* TEXT BLOCK
Skip to content

kareemamrr/Arabic-RAG

Repository files navigation

Arabic RAG Application

System architecture

The system has mainly two components

  • Data preparation module
  • Streamlit app

Data preparation

RAG

Instructions

This system was developed and ran on an L4 GPU, 24GB of memory, and 16 CPUs. If no GPU is available, do not attempt to run it.

Env

  • To setup the environment, first create a virtual environment python3 -m venv .
  • There are two requirements files, requirements.txt is for the streamlit app and RAG dependencies, requirements-prep.txt is for the data processing module dependencies.
  • Install libraries in both files using pip -r requirements.txt and pip -r requirements-prep.txt

Data preparation

via CLI

To run the data preparation module through the CLI, run:

  • For the "Press Release" PDF python cli.py --pdf_path pdf1.pdf --originals_path pdf1/originals --cropped_path pdf1/cropped --text_file_path --originals_path pdf1/extracted_text.txt --start_page 1 --segment
  • For the "Budget Reports" PDF python cli.py --pdf_path pdf2.pdf --originals_path pdf2/originals --cropped_path pdf2/cropped --text_file_path --originals_path pdf2/extracted_text.txt --start_page 2

via module

The module can be ran directly without the CLI interface through python processor.py. Though the settings have to be changed manually in config.py

  • For "Press Release" PDF
PDF_PATH = ...
ORIGINAL_IMGS_PATH = "data/pdf1/original_images"
CROPPED_IMGS_PATH = "data/pdf1/cropped_images"
TEXT_FILE_PATH = "data/pdf1/pdf1.txt"
START_PAGE = 1  # zero-based
SEGMENT = True
  • For "Budget Reports" PDF
PDF_PATH = ...
ORIGINAL_IMGS_PATH = "data/pdf2/original_images"
CROPPED_IMGS_PATH = "data/pdf2/cropped_images"
TEXT_FILE_PATH = "data/pdf2/pdf2.txt"
START_PAGE = 2  # zero-based
SEGMENT = False

App

  • You can find the RAG deployed by clicking this link.

* DIRECTIONS FOR THIS TASK
Use the page on the Arabic RAG application to answer these short questions.
(a) On which GPU was the system developed and run?
(b) Which requirements file covers the dependencies of the data processing module?
(c) In which file must the settings be changed manually when the module is run directly through python processor.py?

* ENTRIES PROVIDED
Compound  System  Method  Rh-C distance in the transition state (breaking bond) [Å]  Magnitude of the transition state's imaginary frequency (rigid slab) [cm-1]  Net Bader charge on the adsorbate in the transition state [e]  Zero-point correction to the forward barrier [eV]
formation of RhCl2* and CH3CH(CH2)CH3* from Rh(CH3CH(CH2)CH3)Cl2* on RhAl(110) terminated by both Al and Rh atoms  -  rev-vdW-DF2  2.48  132  -1.78  -0.10
Rh(cyclo[C(CHCH3)CHCHCHCH])(cod)* → Rh(cod)* + cyclo[C(CHCH3)CHCHCHCH]* on Rh(111)  cod: 1,5-cyclooctadiene  rev-vdW-DF2  2.34  152  -0.03  -0.04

Simulation summary

Cu2CdSiSe2Te2 in Fmm2, -1.5% biaxial strain in the (100) plane; HSE; distance from Cu to its farthest first-shell neighbor: 2.565 angstrom; out-of-plane strain ε⊥ for the (100) orientation: 1.332 %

Calculated properties

[r2SCAN] SrCu2Sn2 (C2/m), -1% strain applied along the [001] axis: longest distance from Sr to its first shell of neighbours = 3.895 Å, mean transverse strain = 0.309 %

Compound; Space group; System; Theory; Remark; Result; measured
CoGa3; P42/mnm; -; PBE; -; volume per atom 15.9 Å3/atom; volume = 15.33 Å³/atom (diffraction)
CoAl3; Pm-3m; under uniaxial strain of +1.5% in the [111] direction; PBE; without LO-TO splitting; highest phonon wavenumber at q = 0 (without LO–TO splitting) 412 cm-1; -
Ca2Si2AsP2Cl3; Cm; in the Ca2Si2AsP2Br3 lattice; PBE; doubtful: the gap is so narrow that the bands may be crossed or inverted; calculated minimum direct energy gap 0.081 eV; -
CaCu5-type LaCu5; P6/mmm; -; PBEsol; -; "crystallographic density D_x 8.290 g/cm3; mean nearest-neighbor separation 2.581 Å; a 5.099 Å; lattice constant c 4.063 Å; mean radius of the first coordination shell around the copper site 2.522 Å"; a = 5.18, c = 4.13 Å (D2d)
Al4N3P; P-43m; -; PET-OMAD-S (machine-learned potential); -; minimum optical phonon frequency ω_min at the Γ point (imaginary modes negative) 212.8 cm-1; -
Cu3Ag3Sn2; Pmm2; (001) biaxial strain, ε = -1%; PET-OMAD-S (machine-learned potential); -; "elastic strain energy 1.075 meV per atom; direction-averaged in-plane stress σ_ip (positive for tension) -1.337 GPa"; -
Ba2CoBiO6; I4/mmm; -; PBE+U; -; net spin moment 0.00 Bohr magnetons per atom; -
MnCoSn4; I422; +2.25% biaxial strain in the (110) plane, other dimensions held; PBE; doubtful; net spin moment 0.00 Bohr magnetons per atom; -
AlB2N2P; Cm; under uniaxial strain of -1.5% in the [001] direction; PBE+D3(BJ); without LO-TO splitting; highest phonon wavenumber at q = 0 (without LO–TO splitting) 1376 cm-1; -
ordered PdGe0.5Si0.5; Cm; -; PET-OMat-S (machine-learned potential); -; enthalpy of formation -0.48 eV atom⁻¹; -
ReIrCu2As6; R-3; 4 GPa; PBEsol; -; volume per atom 16.4 Å3/atom; -
CoAg; Pm-3m; -; EAM (force field); -; volume per atom 14.2 Å3/atom; -
BAl2AsSb2; P3m1; -; MS2; -; average electron effective mass 0.17 mₑ; -
GdCuZn; Imm2; -; PBE; -; "crystallographic density D_x 8.120 g/cm3; mean nearest-neighbor separation 2.715 Å; a 4.440 Å; length of lattice vector b 7.054 Å; lattice constant c 7.475 Å; mean Gd-site bond distance (CN = 14) 3.182 Å"; -
AgBiO2; Pmc21; (001) biaxial strain, ε = +1%; PBE; -; d_max from Ag to its first coordination shell 2.598 Å; -
GaInAlN3; Imm2; -; PET-OMat-S (machine-learned potential); -; volume per atom 10.5 Å3/atom; -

* ANSWER SPACE
(a) An L4 GPU
(b) requirements-prep.txt
(c) config.py